Natural gas is widely seen as a “gentle bridge” to a future sustainable society. Today, the bridge appears to be shorter than expected, but as for CO2 emissions, again we are winners.

The third fossil source of CO2 emissions is coal. According to a widely held view, the amount of available coal is virtually endless. However, when we do detailed studies of production profiles in the six countries harboring 85% of the world’s coal reserves, we discover clear signs of peaking coal production in certain regions. Moreover, we notice a decline in production of the highest quality coal, that is, the coal with the highest energy content per volume. In the US, the world’s second largest coal user, the volume of mined coal is increasing while the total energy content is decreasing. Has US already reached “Peak Coal” in terms of energy.

China will soon reach its maximum coal production capacity, leading to a situation where Russia alone will be sitting on the last large coal reserves. Future production in Russia will determine when we will reach “Peak Coal” at the global level. In contrast to conventional wisdom, we will be CO2 winners.

The sum of all fossil resources that the industry considers available is presented annually in BP Statistical Review. According to this rather optimistic estimate, the total energy of all oil, natural gas and coal amounts to 36 Zeta joules (ZJ), a gigantic amount of energy. This is more than what our research group considers likely, but it is still less than what do the scenario families A1, A2, B1 and B2 require. The fossil energy will not be sufficient.

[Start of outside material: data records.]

## MnP-type NiSi (No. 62), (010) top surface, current along [100], single crystal with fully diffuse surfaces
r2SCAN + a Boltzmann size-effect model results
remark: not checked against measurements; its bulk resistivity comes from a calculation that missed its lab check
resistivity at 295 K for a film thickness of 5 nm: 16.6 μΩ-cm
resistivity at 295 K for a film thickness of 10 nm: 13.1 μΩ-cm
resistivity at 295 K for a film thickness of 20 nm: 10.9 μΩ-cm

## Cu$_{2}$GaSr (No. 166), (0001) top surface, current along [11-20], single crystal with fully diffuse surfaces
r2SCAN + a Boltzmann size-effect model results
remark: not checked against measurements; its bulk resistivity comes from a calculation that missed its lab check
resistivity at 295 K for a film thickness of 5 nm: 12.2 μΩ-cm
resistivity at 295 K for a film thickness of 10 nm: 11.1 μΩ-cm
resistivity at 295 K for a film thickness of 20 nm: 10.6 μΩ-cm

## CsCl-type AgLi (No. 221), averaged over orientations, single crystal with fully diffuse surfaces
RPBE + a Boltzmann size-effect model results
remark: not checked against measurements; its bulk resistivity comes from a calculation that missed its lab check
resistivity at 295 K for a film thickness of 5 nm: 17.5 μΩ-cm
resistivity at 295 K for a film thickness of 10 nm: 12.6 μΩ-cm
resistivity at 295 K for a film thickness of 20 nm: 9.97 μΩ-cm
resistivity at 295 K for a film thickness of 50 nm: 8.32 μΩ-cm

## D022 Al$_{3}$Ti (No. 139), (101) top surface, current along [010], single crystal with fully diffuse surfaces, D022 structure
r2SCAN + a Boltzmann size-effect model results
remark: not checked against measurements; its bulk resistivity comes from a calculation that missed its lab check
resistivity at 295 K for a film thickness of 5 nm: 27.1 μΩ-cm
resistivity at 295 K for a film thickness of 10 nm: 18.6 μΩ-cm
resistivity at 295 K for a film thickness of 20 nm: 13.9 μΩ-cm

## CsCl-type AuMg, averaged over orientations, single crystal with fully diffuse surfaces
r2SCAN + a Boltzmann size-effect model results
remark: not checked against measurements; its bulk resistivity comes from a calculation that missed its lab check
resistivity at 295 K for a film thickness of 5 nm: 14.0 μΩ-cm
resistivity at 295 K for a film thickness of 10 nm: 10.1 μΩ-cm
resistivity at 295 K for a film thickness of 20 nm: 7.87 μΩ-cm
resistivity at 295 K for a film thickness of 50 nm: 6.53 μΩ-cm

## MoPt (No. 51), averaged over orientations, single crystal with fully diffuse surfaces
r2SCAN + a Boltzmann size-effect model results
remark: not checked against measurements; its bulk resistivity comes from a calculation that missed its lab check
resistivity at 295 K for a film thickness of 5 nm: 34.2 μΩ-cm
resistivity at 295 K for a film thickness of 10 nm: 27.4 μΩ-cm
resistivity at 295 K for a film thickness of 20 nm: 23.9 μΩ-cm
resistivity at 295 K for a film thickness of 50 nm: 22.0 μΩ-cm

## Al$_{5}$W (No. 182), averaged over orientations, single crystal with fully diffuse surfaces
RPBE + a Boltzmann size-effect model results
remark: not checked against measurements; its bulk resistivity comes from a calculation that missed its lab check
resistivity at 295 K for a film thickness of 5 nm: 35.6 μΩ-cm
resistivity at 295 K for a film thickness of 10 nm: 24.9 μΩ-cm
resistivity at 295 K for a film thickness of 20 nm: 18.8 μΩ-cm
resistivity at 295 K for a film thickness of 50 nm: 14.9 μΩ-cm

## Cd3In (Pm-3m), averaged over orientations, single crystal with fully diffuse surfaces
PBEsol + a Boltzmann size-effect model results
remark: not checked against measurements; its bulk resistivity comes from a calculation that missed its lab check; the lattice has imaginary phonons at 295 K in one or more functionals
resistivity at 295 K for a film thickness of 5 nm: 15.5 μΩ-cm
resistivity at 295 K for a film thickness of 10 nm: 11.8 μΩ-cm
resistivity at 295 K for a film thickness of 20 nm: 9.76 μΩ-cm
resistivity at 295 K for a film thickness of 50 nm: 8.57 μΩ-cm

## beta-brass (CuZn), (111) top surface, current along [10-1], single crystal with fully diffuse surfaces
r2SCAN + a Boltzmann size-effect model results
remark: not checked against measurements; its bulk resistivity comes from a calculation that missed its lab check
resistivity at 295 K for a film thickness of 5 nm: 12.0 μΩ-cm
resistivity at 295 K for a film thickness of 10 nm: 7.98 μΩ-cm
resistivity at 295 K for a film thickness of 20 nm: 5.84 μΩ-cm

## Pt$_{8}$Ti (No. 139), averaged over orientations, single crystal with fully diffuse surfaces
PBEsol + a Boltzmann size-effect model results
remark: not checked against measurements; its bulk resistivity comes from a calculation that missed its lab check
resistivity at 295 K for a film thickness of 5 nm: 18.7 μΩ-cm
resistivity at 295 K for a film thickness of 10 nm: 14.8 μΩ-cm
resistivity at 295 K for a film thickness of 20 nm: 12.7 μΩ-cm
resistivity at 295 K for a film thickness of 50 nm: 11.5 μΩ-cm

## orthorhombic Ni$_{3}$Sb, (110) top surface, current along [001], single crystal with fully diffuse surfaces, with the a axis shorter than b
r2SCAN + a Boltzmann size-effect model results
remark: not checked against measurements; its bulk resistivity comes from a calculation that missed its lab check
resistivity at 295 K for a film thickness of 5 nm: 20.6 μΩ-cm
resistivity at 295 K for a film thickness of 10 nm: 16.0 μΩ-cm
resistivity at 295 K for a film thickness of 20 nm: 13.6 μΩ-cm

## TiCr2 (Fd-3m), (111) top surface, current along [10-1], single crystal with fully diffuse surfaces
r2SCAN + a Boltzmann size-effect model results
remark: not checked against measurements; its bulk resistivity comes from a calculation that missed its lab check
resistivity at 295 K for a film thickness of 5 nm: 26.0 μΩ-cm
resistivity at 295 K for a film thickness of 10 nm: 20.2 μΩ-cm
resistivity at 295 K for a film thickness of 20 nm: 17.1 μΩ-cm

## SiZr$_{2}$ (No. 140), (110) top surface, current along [001], single crystal with fully diffuse surfaces
r2SCAN + a Boltzmann size-effect model results
remark: not checked against measurements; its bulk resistivity comes from a calculation that missed its lab check
resistivity at 295 K for a film thickness of 5 nm: 17.5 μΩ-cm
resistivity at 295 K for a film thickness of 10 nm: 14.7 μΩ-cm
resistivity at 295 K for a film thickness of 20 nm: 13.2 μΩ-cm

## BiLi (No. 123), (100) top surface, current along [010], single crystal with fully diffuse surfaces
r2SCAN + a Boltzmann size-effect model results
remark: not checked against measurements; its bulk resistivity comes from a calculation that missed its lab check
resistivity at 295 K for a film thickness of 5 nm: 14.2 μΩ-cm
resistivity at 295 K for a film thickness of 10 nm: 11.9 μΩ-cm
resistivity at 295 K for a film thickness of 20 nm: 10.8 μΩ-cm

## AlAu (No. 11), (111) top surface, current in that plane and perpendicular to [1-10], single crystal with fully diffuse surfaces
r2SCAN + a Boltzmann size-effect model results
remark: not checked against measurements; its bulk resistivity comes from a calculation that missed its lab check
resistivity at 295 K for a film thickness of 5 nm: 19.8 μΩ-cm
resistivity at 295 K for a film thickness of 10 nm: 14.7 μΩ-cm
resistivity at 295 K for a film thickness of 20 nm: 12.0 μΩ-cm

## Cu$_{4}$InMg (No. 216), (111) top surface, current in that plane and perpendicular to [10-1], single crystal with fully diffuse surfaces
r2SCAN + a Boltzmann size-effect model results
remark: not checked against measurements; its bulk resistivity comes from a calculation that missed its lab check
resistivity at 295 K for a film thickness of 5 nm: 15.9 μΩ-cm
resistivity at 295 K for a film thickness of 10 nm: 12.5 μΩ-cm
resistivity at 295 K for a film thickness of 20 nm: 10.7 μΩ-cm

The A2 family is our number one enemy, so let us study its appetite for energy. Up to 2100, IPCC prognosticates that A2 will need between 70 and 90 ZJ, that is, twice as much as the industry believes is available. Then there is another detail that is never discussed, namely that all scenarios will need fossil energy also after 2100.

We do not have to discuss or doubt the established historic rise in temperature, but we have to discuss and doubt the future temperature increases that the IPCC scenarios project and the fossil resources that IPCC assumes in its prognoses.

We need a new assessment of future temperature increases based on a realistic consumption of oil, natural gas and coal.

Only with that knowledge we will be able to make sensible decisions for the future. The big issue will be that too many will have to make do with too little energy. When debating, we will probably have to replace the word “environment” with “energy”, but the energy policy needed will also need to make the environment a winner.

The article is a translation of the article “Klimathotet är överdrivet eftersom oljan (naturgasen och kolet) inte räcker” published in the leading Swedish newspaper DN, Dagens Nyheter, on May 18, 2007. The author Professor Kjell Aleklett, Uppsala University, is also president of ASPO, The Association for the Study of Peak Oil&Gas.